There is so much wrong with this.

'Unfunded' is a meaningless word. The government can never have 'unfunded' spending: it has its own bank to fund whatever it wishes to spend. Starting a tweet with an inherently wrong claim is not clever.

Second, there is no reason for £20 billion to equate to 3p on income tax. The country desperately needs a bigger deficit to stimulate appropriate economic activity to mend all the broken parts of the country that the Tories have made their legacy. Running a deficit will be exactly the right thing for Labour to do, and this sum might be 2.5% of spending or less than 1% of GDP. That is a much more appropriate description because it shows how insignificant the issue is.

And third, there is no national debt. There is only money saved with the government because that is where people wish to deposit their funds knowing it is the most secure place to save. What is more, the extra funds to be deposited in this case will be created by the additional government spending, because that's the way the system works.

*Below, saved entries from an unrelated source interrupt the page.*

Calculated properties

Compound	Space group	System	Method	Result
LiMg$_2$Ag$_2$	Cmcm, #63	(110) face	DFT (r2SCAN)	surface energy σ 0.81 J/m²
In36OsTe18Se17	P3m1	-	r2SCAN+rVV10	largest atomic magnetic moment 0.50 μ_B; magnetization 0.00 T; magnitude of the spin polarization at the Fermi level 6 %; ferromagnetic stabilization energy relative to the lowest competing magnetic order 5 meV per magnetic atom
double perovskite Ba$_2$YSbO$_6$	Fm-3m, #225	-	a search for surface states (r2SCAN)	calculated energy depth to which empty surface states extend into the bandgap 1.87 eV; calculated band gap narrowing due to occupied surface states 0.44 eV; calculated energy range of the band gap covered by surface states 2.30 eV
Sr23PbHf4O32	Cmmm	-	DFT (r2SCAN)	ΔH$_f$ -3.11 eV atom⁻¹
Formula  Symmetry  Functional  Remark  Energy relative to the R3 structure [meV/atom]
NaLaZr2O6  Pmn21  DFT (LDA)  doubtful: it includes the strain energy of another functional's geometry  -18.30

## H loss from Ta(NH₃)I₄* to give Ta(NH₂)I₄* and H* on the N-terminated (10-11) facet of epsilon-TaN
rev-vdW-DF2 results
remark: this method missed its lab check; only an estimate, as no saddle converged; further bonds break past the saddle
transition-state energy relative to the adsorbed reactant: 0.81 eV

## isolated neutral Ru–Rh atom pair, lowest state found, V(r)/(Z_1Z_2e²/4πε_0r)
scalar-relativistic r2SCAN results
remark: not checked against measurements
screening function Φ(R = 1.3 Å): 0.00177
screening function Φ(R = 1.4 Å): 0.00108
screening function Φ(R = 1.5 Å): 0.000627
screening function Φ(R = 1.6 Å): 0.000325
screening function Φ(R = 1.8 Å): -1.79e-05
screening function Φ(R = 2 Å): -0.000169

## IrAl (space group Pm-3m), interstitial Ir
GGA-PBEsol results
remark: not checked against measurements; pairs of vacancies form at almost no cost in this crystal
E_f,eff (300 °C, stoichiometric composition): 7.83 eV

## otherwise H-terminated 4H-SiC(000-1) with bilayer steps, reaction Br* + H* → HBr(g) (recombinative desorption) at an atom of a step's edge and the lower terrace's nearest (Si-Br and C-H), 2.62 nm² surface cell
rev-vdW-DF2//r2SCAN+rVV10 results
remark: r2SCAN+rVV10 missed its lab check on barriers; a spin crossing wasn't calculated
activation barrier: 3.94 eV

## bare molybdenum(110), TaCl5 adsorbed on a full inhibitor layer of butanethiol (bound by BuSH → C4H9S* + ½ H2; 5.9 per nm²), less one molecule per cell,, 1.54 nm² surface unit cell, gas-phase pressure of 10 Pa
transition-state theory on rev-vdW-DF2//r2SCAN+rVV10 results
remark: not checked against measurements; its electronic state is in doubt; the adsorbed precursor is ionized, so this holds only at about one per cell; with estimated vibrations
lg θ_eq for molecular adsorption at 400 °C, with no reactions considered: -9.0

## Ca-doped antipolar orthorhombic Pbca Hf₀.₅Zr₀.₅O₂ with 6.25% Ca on the cation sites and 3.12% charge-compensating O vacancies on the O sites, 0 GPa, Hf₁₅Zr₁₅Ca₂O₆₂ quasirandom supercell, single configuration
HSE06 on r2SCAN+rVV10 geometries results
remark: not checked against measurements
energy relative to the polar orthorhombic Pca2_1 phase: -11.9 meV per formula unit

## low-density amorphous InGaZnO₄ (5.53 g/cm³), O atom (bonded to 2 In and 1 Ga; 3.54 Å from the defect) at interstitial H (charge +1; as a hydroxyl; nearest metals Ga at 2.5 Å, In at 2.7 Å, In at 2.7 Å, In at 2.8 Å and Zn at 3.1 Å)
r2SCAN meta-GGA results
remark: not checked against measurements; a learned potential made the glass; without the cell's charged background, about 0.2 eV higher per unit of positive charge; with the core hole its sign may differ
O 1s BE shift (initial state only) vs. mean O BE of the defect-free film: -0.23 eV
ΔE_B(O 1s, initial state) with respect to the same site in the defect-free cell: 0.15 eV

## amorphous Ta₄N₅ with one added V atom, starting positions at the largest voids, after relaxation, mean over sites
RPBE on r2SCAN geometries results
remark: not checked against measurements; a learned potential made the glass; the glass settled further at some sites
heat of solution relative to bulk V: 0.02 eV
Computed values

formula	symmetry	system	functional	remark	strain component in the direction normal to (001) [%]
tetragonal Ta$_{2}$VO$_{6}$	P4$_{2}$/mnm	+3% biaxial strain in the (001) plane	r2SCAN	not the ground state	-1.924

First-principles data

At the GGA-PBE level, BiCuSCl₂ in Cmcm, #63 shows a total magnetic moment per atom of 0.00 μB per atom.

According to r2SCAN+D4, C₅H₇S₂Br in P1̄, #2 has a total magnetic moment per atom of 0.00 μB per atom.

At the r²SCAN level, LiRhTiO₄ in Pmc2₁, #26 shows a total magnetic moment per atom of 0.00 μB per atom.

According to r²SCAN, Nd3Pt3Bi4 in R3m (remark: 4f moments left out; the magnetic order is undecided) has a total magnetic moment per atom of 0.07 μB per atom.

According to r2SCAN+rVV10, GeSb4Te4 in P-3m1 has a total magnetic moment per atom of 0.00 μB per atom.

According to HSE, Na₃LiRe₄O₁₆ in P4̄3m, #215 has a total magnetic moment per atom of 0.00 μB per atom.

At the GGA-PBE level, PbGeTeSe in Pmn2₁, #31 shows a total magnetic moment per atom of 0.00 μB per atom.

According to GGA-PBE, FeNiSi₂ in P2₁, #4 has a total magnetic moment per atom of 0.00 μB per atom.

According to r2SCAN+rVV10, La₃SbO₃F₃ in R3m, #160 has a total magnetic moment per atom of 0.00 μB per atom.

At the r²SCAN level, MgFeS₂ in R3̄m, #166 shows a total magnetic moment per atom of 0.00 μB per atom.

At the r²SCAN level, CdCr₂SeS₃ in Imm2, #44 shows a total magnetic moment per atom of 0.86 μB per atom.

According to PBE0, LuScF₆ in Fm3̄m, #225 has a total magnetic moment per atom of 0.00 μB per atom.

According to r2SCAN+rVV10, MgSO3·5H2O in Cm has a total magnetic moment per atom of 0.00 μB per atom.

At the r²SCAN level, cubic K₂SnBr₆ in Fm3̄m, #225 shows a total magnetic moment per atom of 0.00 μB per atom.

According to r²SCAN, BaGaRuO₅ in C2/c, #15 has a total magnetic moment per atom of 0.00 μB per atom.

At the r2SCAN+rVV10 level, TlVO₂F₂ in P2₁/m, #11 shows a total magnetic moment per atom of 0.00 μB per atom.

According to r2SCAN+U, Sr₄MnO₅ in P2₁/m, #11 has a total magnetic moment per atom of 0.00 μB per atom.

According to r2SCANh, Cs₂PtAu₂(CN)₄ in C2/m, #12 has a total magnetic moment per atom of 0.00 μB per atom.

According to r²SCAN, LaIrSi in P2₁3, #198 has a total magnetic moment per atom of 0.00 μB per atom.

At the r²SCAN level, YOs₃B₂ in P6/mmm, #191 shows a total magnetic moment per atom of 0.00 μB per atom.

According to r2SCAN+rVV10, Rb₂PdS₆ in C2/m, #12 has a total magnetic moment per atom of 0.00 μB per atom.

At the r2SCAN+U level, SrCrRhO4 in P21/m shows a total magnetic moment per atom of 0.00 μB per atom.

According to r2SCAN+rVV10, Sr₂(SO₄)₂·H₂O in P3₁21, #152 has a total magnetic moment per atom of 0.00 μB per atom.

According to r²SCAN, Ca₅Al₂S₈ in P4̄, #81 has a total magnetic moment per atom of 0.00 μB per atom.

At the r²SCAN level, Ti2H in Pn-3m shows a total magnetic moment per atom of 0.00 μB per atom.

According to r²SCAN, K₂PtSbAs in P2₁, #4 has a total magnetic moment per atom of 0.00 μB per atom.

At the r²SCAN level, Y₃Pt₂AgIn₃ in P6̄2m, #189 shows a total magnetic moment per atom of 0.00 μB per atom.

At the HSE level, CsIr(PO₄)₂ in C2/m, #12 shows a total magnetic moment per atom of 0.00 μB per atom.

At the r²SCAN level, NiAs-type PtPb shows a total magnetic moment per atom of 0.00 μB per atom.

At the r²SCAN level, ThFeH₈ in Amm2, #38 shows a total magnetic moment per atom of 0.00 μB per atom.

According to r2SCAN+rVV10, AuI2Cl in Cm has a total magnetic moment per atom of 0.00 μB per atom.

At the GGA-PBE level, KLu₃O₅ in Cmcm, #63 shows a total magnetic moment per atom of 0.00 μB per atom.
{"compound": "LiI", "space_group": "Fm-3m", "system": "-1% biaxial strain in the (001) plane", "method": "GW (G0W0 from PBE)", "theoretical minimum direct energy gap [eV]": 6.164, "expt.": "unstrained LiI (Fm-3m): band gap = 6.0 eV"}
{"compound": "trigonal Au2BiO4Sc", "space_group": "#164", "system": "+1.5% biaxial strain in the (0001) plane, other dimensions held", "method": "HSE06", "theoretical minimum direct energy gap [eV]": 3.008}
{"compound": "rhombohedral ordered AlP0.5As0.5", "space_group": "#160", "system": "+1.5% biaxial strain in the (0001) plane", "method": "GW (G0W0 from PBE)", "theoretical minimum direct energy gap [eV]": 2.812}
{"compound": "CuAu-ordered InGaP2", "space_group": "P-4m2", "method": "PBE0@PBE", "theoretical minimum direct energy gap [eV]": 2.431, "expt.": "Ga0.5In0.5P (alloy, F-43m): band gap = 1.98 eV"}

SbBr3 [P-1]
functional: rVV10
longest distance from Br to its first shell of neighbours: 2.965 Å

MnCo2CuN [P4/mmm]
functional: r²SCAN
magnetic moment: 1.32 μB per atom

WRu3Si4 [R3], on the lattice of WRu3Ge4
functional: r²SCAN
density of states within about 0.2 eV of the Fermi level: 0.605 states/eV per atom

MgHg2ZnTe4 [R3m]
functional: r²SCAN+D3(BJ)-ATM
formation energy: -0.46 eV per atom

Ti2NbIr9 [P-3m1]
functional: MS1
density of states within about 0.4 eV of the Fermi level: 0.579 states/eV per atom

α-CsPbCl3
functional: HSE
remark: without LO-TO splitting
highest zone-center phonon: 104 cm⁻¹

Mg3Zn3S4Se2 [P3m1]
functional: GGA-PBEsol
elastic constant C13: 41.91 GPa
elastic constant C33: 104.8 GPa
elastic constant C44: 18.20 GPa
Poisson's ratio (Hill average): 0.342
longitudinal speed of sound in a polycrystal: 5.126 km/s
transverse speed of sound in a polycrystal: 2.514 km/s

MgZnSn2As4 [I-4]
functional: GGA-PBEsol
elastic constant C44: 34.85 GPa
Poisson's ratio (Hill average): 0.299
longitudinal speed of sound in a polycrystal: 4.268 km/s
transverse speed of sound in a polycrystal: 2.287 km/s
elastic Debye temperature: 255.9 K

Ba2CoIr3Cu2 [Pm]
functional: r²SCAN
mean distance from Ir to its 6 nearest neighbours: 2.525 Å
mean distance from Co to its 6 nearest neighbours: 2.483 Å

Cs2Cu2SSe [Amm2]
functional: r²SCAN+D3(BJ)-ATM
lowest optical phonon at the zone centre (negative if imaginary): 25.24 cm⁻¹
mean electronic relative permittivity: 4.036
long-wavelength refractive index (mean over directions): 2.009

LiMoOsAl [F-43m], +1.2% biaxial strain in the (001) plane
functional: HSE
lowest optical phonon at the zone centre (negative if imaginary): 167.7 cm⁻¹

Ge3C [R-3m]
functional: PET-OMat-S (machine-learned potential)
bulk modulus: 82 GPa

{"formula": "Cd2HgZn2Te5", "sg": "R3m, no. 160", "case": "R3m atomic arrangement with 10% mixed pairs", "xc": "PBEsol", "total energy minus that of the R3m configuration in which 20% of pairs are unlike [meV atom⁻¹]": -0.276}
{"formula": "In8AlGaP6Sb4", "sg": "C2, no. 5", "case": "applied [100]–[010] shear of +4.5%", "xc": "EV93", "theoretical VBM–CBM gap [eV]": 0.39}
{"formula": "Pb2Hg3S2Te3", "sg": "Imm2, no. 44", "case": "under an applied pressure of 6 GPa", "xc": "r2SCAN", "mean atomic volume [Å^3/atom]": 25.3}
{"formula": "Ti3Cu", "sg": "Pm-3m", "case": "+1% biaxial strain in the (110) plane", "xc": "PBEsol", "crystal density [g cm⁻³]": 5.701, "average distance from each atom to its closest neighbor [Å]": 2.726, "minimum first-shell coordination distance d_min of Ti [Å]": 2.726, "first-shell Ti bond distance (max.) [Å]": 2.798}
{"formula": "LaCu2BiO2Se2", "sg": "Cmm2, no. 35", "xc": "HSE06", "theoretical VBM–CBM gap [eV]": 1.88}
{"formula": "PtZn7", "sg": "Fm-3m, no. 225", "case": "+1.5% biaxial strain parallel to (110)", "xc": "r2SCAN", "near-Fermi-level density of states (DOS, window half-width ≈ 0.2 eV) [states/eV per atom]": 0.227}
{"formula": "HfNi4Cd", "sg": "F-43m", "xc": "HSE06", "ν (Hill average)": 0.318, "longitudinal sound speed in the polycrystalline material [km s⁻¹]": 4.990, "aggregate shear-wave velocity V_S [km s⁻¹]": 2.575, "Θ_D (elastic) [K]": 363.3}
{"formula": "Fe6PtNi", "sg": "P4/mmm, no. 123", "case": "P4/mmm atomic arrangement with 33% mixed pairs", "xc": "PET-OMat-S (machine-learned potential)", "remark": "doubtful: it relaxed to a cell whose proportions differ from the given one's by over 8%", "relative energy vs. Fm-3m ordering [meV atom⁻¹]": -14.61}
{"formula": "Na2ZnSnCl6", "sg": "R3, no. 146", "xc": "PET-OMat-S (machine-learned potential)", "E_f [eV per atom]": -1.50}
{"formula": "Hf5Ga3", "sg": "P4/mmm, no. 123", "xc": "N12", "E_f [eV per atom]": -0.39, "measured": "Hf5Ga3 (P63/mcm): formation enthalpy = -360 kJ/mol (give or take 0.022, by direct synthesis calorimetry)"}
{"formula": "Ca2ZnNSb", "sg": "P21/m, no. 11", "case": "-0.5% biaxial strain parallel to (100)", "xc": "PBEsol", "mean atomic volume [Å^3/atom]": 21.2}
{"formula": "BaCuZn2", "sg": "Cmcm", "xc": "PBEsol", "mean atomic volume [Å^3/atom]": 21.8}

{"formula": "Y2ZrIr4Ga3", "sg": "P-4m2", "xc": "r2SCAN", "interband ε2 averaged over 800–2500 nm": 30}
{"formula": "Sr2Zn17", "sg": "R-3m", "xc": "r2SCAN", "interband ε2 averaged over 800–2500 nm": 58}
{"formula": "LaPdPtSb2", "sg": "P4/nmm, No. 129", "xc": "r2SCAN", "interband ε2 averaged over 800–2500 nm": 30}
{"formula": "Pd2MnSi", "sg": "Cmcm, No. 63", "xc": "r2SCAN", "interband ε2 averaged over 800–2500 nm": 25}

DFT results

## RbZnGaBr6 (space group P312, no. 149)
DFT-HSE06 results
calculated band gap E_g: 3.71 eV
DFT results

Task: estimate the GGA-PBEsol result for a (11-20)-cut slab of Sr2AsI (~9 Å thick, indexed on the ordered crystal's axes).
Answer: electron affinity 2.39 eV

Q: What does r2SCAN+D4 give for the (010) surface of monoclinic Hg2Zn2STe3 (No. 8) (4.3 Å thick film)?
A: The electron affinity is 3.41 eV.

Task: estimate the HSE06 hybrid DFT result for the (100) surface of orthorhombic In3Al2P4As (No. 44) (8.1 Å thick film).
Answer: electron affinity 3.87 eV

Q: What does HSE06 hybrid DFT give for the (11-20) surface of trigonal SrBeSbH (No. 156) (4.2 Å thick film)?
A: The electron affinity is 2.62 eV.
Computed values

NH₂NH adsorbed on Rh(111) already carrying 7.9 NH adsorbates per square nanometre, 1.01 nm² surface supercell
functional: rev-vdW-DF2
shortest interfacial N–Rh bond, adsorbate N to surface Rh: 2.07 angstrom
r_max(N–H), adsorbate-internal bonds: 1.03 angstrom
N–N bond distance in the adsorbate: 1.45 angstrom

## orthorhombic MgHgZnS3 in Imm2, no. 44
DFT (PBEsol) results
transverse speed of sound in a polycrystal: 2.068 km/s
elastic Debye temperature: 246.3 K

## monoclinic ordered Y2Se0.5S2.5 in Cm, no. 8
PET-OMat-S (machine-learned potential) results
transverse speed of sound in a polycrystal: 2.767 km/s
elastic Debye temperature: 306.4 K

## SnHfO3 in P21/m
DFT (PBEsol) results
transverse speed of sound in a polycrystal: 2.644 km/s
elastic Debye temperature: 361.5 K

## monoclinic Ge2PN3 in P21, no. 4
PET-OMAD-S (machine-learned potential) results
remark: doubtful: it relaxed to a cell whose proportions differ from the given one's by over 8%
transverse speed of sound in a polycrystal: 3.553 km/s
elastic Debye temperature: 509.1 K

But, more significantly, this view is so incredibly static. The assumption is that the increased spending has no consequences. There is no account taken of the multiplier effect that results in much more tax being paid than that due from those directly in receipt of the benefit of the spending. That additional tax is aid precisely because those who do benefit from the direct spending go on to spend most of what they receive, meaning that the gain from the government spending is spread over many more people than those who directly benefit, with most of those additional people also paying tax on it, whilst some of them will eventually save - which is where the additional funds despised with the government come from.

And then there is also no awareness that government deficits represent increases in private wealth - and if that wealth is spread appropriately, then this is a benefit to society.

Nor is there any clue that this planned level of spending is far too small. For example, the spending required to stop water pollution is in my estimate £26 billion a year (more to come on this soon). The list of issues not covered by green investment and the Northern Powerhouse is almost endless.

So what is this Tweet about? If it is a demand that Labour be clearer, I am all for it.

If, as Paul Johnson's involvement would suggest, it is neoliberal debt paranoia, then it is just a demand that Broken Britain stay broken.

The media (and Labour) are going to have to make a decision sometime. They have to decide whether they want the country to work, or whether they'd rather allow a fear of deficits to crush it. There is only one right answer, of course. The trouble is, it seems to be very hard for both the media and Labour to understand that without a decent dollop of deficit spending Broken Britain is here to stay, for good.